INSTRUCTIONS TO FOLLOW:
The lines to copy are those in the records below that hold the word "CHCHCHCH".
++++ DATA TO USE ++++
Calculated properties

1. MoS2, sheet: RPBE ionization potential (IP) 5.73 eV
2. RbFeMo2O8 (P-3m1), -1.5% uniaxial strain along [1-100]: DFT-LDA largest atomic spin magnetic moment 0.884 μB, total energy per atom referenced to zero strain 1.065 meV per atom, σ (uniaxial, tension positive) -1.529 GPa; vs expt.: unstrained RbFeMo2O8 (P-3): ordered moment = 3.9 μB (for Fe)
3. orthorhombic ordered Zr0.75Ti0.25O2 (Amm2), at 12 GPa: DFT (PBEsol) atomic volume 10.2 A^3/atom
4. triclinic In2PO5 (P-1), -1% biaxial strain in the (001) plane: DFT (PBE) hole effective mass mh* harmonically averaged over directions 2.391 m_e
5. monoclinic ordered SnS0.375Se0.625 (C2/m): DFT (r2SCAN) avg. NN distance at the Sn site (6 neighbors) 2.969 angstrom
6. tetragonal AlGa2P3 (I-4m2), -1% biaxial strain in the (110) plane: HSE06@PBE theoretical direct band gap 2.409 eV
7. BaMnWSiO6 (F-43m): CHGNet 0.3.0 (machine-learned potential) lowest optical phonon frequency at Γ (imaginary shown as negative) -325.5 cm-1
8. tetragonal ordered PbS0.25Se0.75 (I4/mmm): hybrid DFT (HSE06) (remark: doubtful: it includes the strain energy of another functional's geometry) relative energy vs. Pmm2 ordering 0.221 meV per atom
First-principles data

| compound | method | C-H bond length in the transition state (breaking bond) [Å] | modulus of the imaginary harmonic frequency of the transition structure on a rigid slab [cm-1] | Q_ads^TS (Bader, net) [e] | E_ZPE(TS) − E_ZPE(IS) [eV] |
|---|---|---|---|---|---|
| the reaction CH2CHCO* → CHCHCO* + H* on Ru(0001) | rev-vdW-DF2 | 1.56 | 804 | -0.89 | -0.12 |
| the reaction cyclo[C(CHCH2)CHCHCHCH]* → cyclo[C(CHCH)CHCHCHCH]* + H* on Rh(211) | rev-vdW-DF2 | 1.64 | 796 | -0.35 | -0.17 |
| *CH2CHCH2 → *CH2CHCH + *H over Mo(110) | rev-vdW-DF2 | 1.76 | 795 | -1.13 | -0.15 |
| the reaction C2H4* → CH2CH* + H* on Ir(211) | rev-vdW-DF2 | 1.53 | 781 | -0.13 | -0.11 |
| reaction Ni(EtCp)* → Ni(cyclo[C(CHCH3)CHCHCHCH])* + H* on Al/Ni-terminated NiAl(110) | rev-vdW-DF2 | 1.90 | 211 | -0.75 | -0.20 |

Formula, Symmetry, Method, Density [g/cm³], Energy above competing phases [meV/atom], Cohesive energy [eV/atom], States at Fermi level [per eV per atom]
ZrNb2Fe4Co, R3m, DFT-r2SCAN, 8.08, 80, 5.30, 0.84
++++
EXERCISE SOLUTION:
| the reaction cyclo[C(CHCH2)CHCHCHCH]* → cyclo[C(CHCH)CHCHCHCH]* + H* on Rh(211) | rev-vdW-DF2 | 1.64 | 796 | -0.35 | -0.17 |
| reaction Ni(EtCp)* → Ni(cyclo[C(CHCH3)CHCHCHCH])* + H* on Al/Ni-terminated NiAl(110) | rev-vdW-DF2 | 1.90 | 211 | -0.75 | -0.20 |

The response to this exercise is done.